Instructions to follow:
List every entry in the Format column of the "Common File Formats" table in the spectroscopy guide below.

==== Text block

Spectroscopy Analysis Guide

A skill for processing and interpreting spectroscopic data in chemistry research. Covers NMR, IR, mass spectrometry, and UV-Vis spectroscopy including data formats, baseline correction, peak detection, spectral matching, and structure elucidation workflows.

Spectral Data Formats

Common File Formats

| Format | Spectroscopy | Description | |--------|-------------|-------------| | JCAMP-DX (.jdx, .dx) | All types | IUPAC standard exchange format | | Bruker (1r, fid, acqu) | NMR | Raw and processed Bruker data | | mzML / mzXML | MS | Open mass spectrometry format | | SPC (.spc) | IR, UV-Vis | Galactic/Thermo spectral format | | CSV / TXT | All | Simple x,y pairs (wavelength/wavenumber, intensity) |

Reading Spectral Data

import numpy as np
from scipy.signal import find_peaks, savgol_filter

def read_jcamp(filepath: str) -> dict:
    """
    Read a JCAMP-DX spectral file.
    Returns x (wavenumber/chemical shift/m/z) and y (intensity) arrays.
    """
    x_data, y_data = [], []
    metadata = {}

    with open(filepath, "r") as f:
        for line in f:
            line = line.strip()
            if line.startswith("##"):
                key_val = line[2:].split("=", 1)
                if len(key_val) == 2:
                    metadata[key_val[0].strip()] = key_val[1].strip()

========
==== Collected material

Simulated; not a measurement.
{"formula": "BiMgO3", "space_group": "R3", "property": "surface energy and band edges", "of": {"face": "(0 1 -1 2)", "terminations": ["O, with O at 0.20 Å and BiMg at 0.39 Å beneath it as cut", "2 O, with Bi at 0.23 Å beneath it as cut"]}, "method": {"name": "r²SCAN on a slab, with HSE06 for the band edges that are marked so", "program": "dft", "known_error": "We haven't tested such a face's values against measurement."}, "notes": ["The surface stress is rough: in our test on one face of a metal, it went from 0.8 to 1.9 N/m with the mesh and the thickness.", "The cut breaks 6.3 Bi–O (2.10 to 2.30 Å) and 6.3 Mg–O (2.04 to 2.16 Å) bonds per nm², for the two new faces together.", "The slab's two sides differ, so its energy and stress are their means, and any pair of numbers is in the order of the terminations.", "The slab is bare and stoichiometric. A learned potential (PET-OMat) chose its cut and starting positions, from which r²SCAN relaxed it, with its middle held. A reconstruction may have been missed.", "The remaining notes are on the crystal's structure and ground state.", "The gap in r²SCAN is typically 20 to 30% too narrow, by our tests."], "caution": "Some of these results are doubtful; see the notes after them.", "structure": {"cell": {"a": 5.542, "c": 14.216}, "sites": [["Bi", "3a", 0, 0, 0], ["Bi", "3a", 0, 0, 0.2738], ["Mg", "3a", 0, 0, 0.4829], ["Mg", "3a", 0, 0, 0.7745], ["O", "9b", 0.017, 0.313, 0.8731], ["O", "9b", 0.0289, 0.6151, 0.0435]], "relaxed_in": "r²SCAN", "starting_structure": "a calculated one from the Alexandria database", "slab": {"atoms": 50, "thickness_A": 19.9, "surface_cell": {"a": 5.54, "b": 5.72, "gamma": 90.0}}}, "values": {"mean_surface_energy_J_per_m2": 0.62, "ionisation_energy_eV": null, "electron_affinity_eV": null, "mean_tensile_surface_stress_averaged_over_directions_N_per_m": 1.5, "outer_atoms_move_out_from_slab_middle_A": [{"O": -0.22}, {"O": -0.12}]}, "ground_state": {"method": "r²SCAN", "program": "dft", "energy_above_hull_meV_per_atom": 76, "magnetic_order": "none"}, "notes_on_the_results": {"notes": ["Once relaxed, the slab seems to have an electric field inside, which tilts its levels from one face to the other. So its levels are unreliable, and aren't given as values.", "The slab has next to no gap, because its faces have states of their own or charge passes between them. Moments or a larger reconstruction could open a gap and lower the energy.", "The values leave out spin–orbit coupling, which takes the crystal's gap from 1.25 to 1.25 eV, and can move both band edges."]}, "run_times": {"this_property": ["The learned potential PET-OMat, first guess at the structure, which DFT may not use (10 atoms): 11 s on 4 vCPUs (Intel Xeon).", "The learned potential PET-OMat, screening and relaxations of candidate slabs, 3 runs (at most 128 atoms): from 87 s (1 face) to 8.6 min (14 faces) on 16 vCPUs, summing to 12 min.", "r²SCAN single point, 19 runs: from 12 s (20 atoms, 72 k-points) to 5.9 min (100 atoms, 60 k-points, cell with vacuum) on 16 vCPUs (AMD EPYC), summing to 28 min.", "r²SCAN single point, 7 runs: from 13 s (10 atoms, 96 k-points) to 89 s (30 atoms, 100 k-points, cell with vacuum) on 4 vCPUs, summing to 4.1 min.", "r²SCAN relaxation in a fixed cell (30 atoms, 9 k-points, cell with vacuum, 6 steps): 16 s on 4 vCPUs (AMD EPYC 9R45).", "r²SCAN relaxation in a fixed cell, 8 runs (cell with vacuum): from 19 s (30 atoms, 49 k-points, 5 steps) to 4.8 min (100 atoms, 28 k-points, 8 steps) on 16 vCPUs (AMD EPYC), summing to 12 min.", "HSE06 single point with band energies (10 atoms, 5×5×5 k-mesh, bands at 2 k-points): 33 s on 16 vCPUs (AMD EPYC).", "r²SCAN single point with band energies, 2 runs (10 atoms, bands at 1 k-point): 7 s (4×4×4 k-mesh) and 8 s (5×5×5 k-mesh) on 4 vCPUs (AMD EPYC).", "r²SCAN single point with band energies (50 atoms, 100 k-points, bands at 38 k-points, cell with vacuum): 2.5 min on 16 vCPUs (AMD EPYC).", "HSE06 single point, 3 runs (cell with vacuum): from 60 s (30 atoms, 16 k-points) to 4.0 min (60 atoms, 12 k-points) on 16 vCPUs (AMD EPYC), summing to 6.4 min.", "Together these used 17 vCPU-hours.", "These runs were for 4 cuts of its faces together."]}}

========

The answer:
- JCAMP-DX (.jdx, .dx)
- Bruker (1r, fid, acqu)
- mzML / mzXML
- SPC (.spc)
- CSV / TXT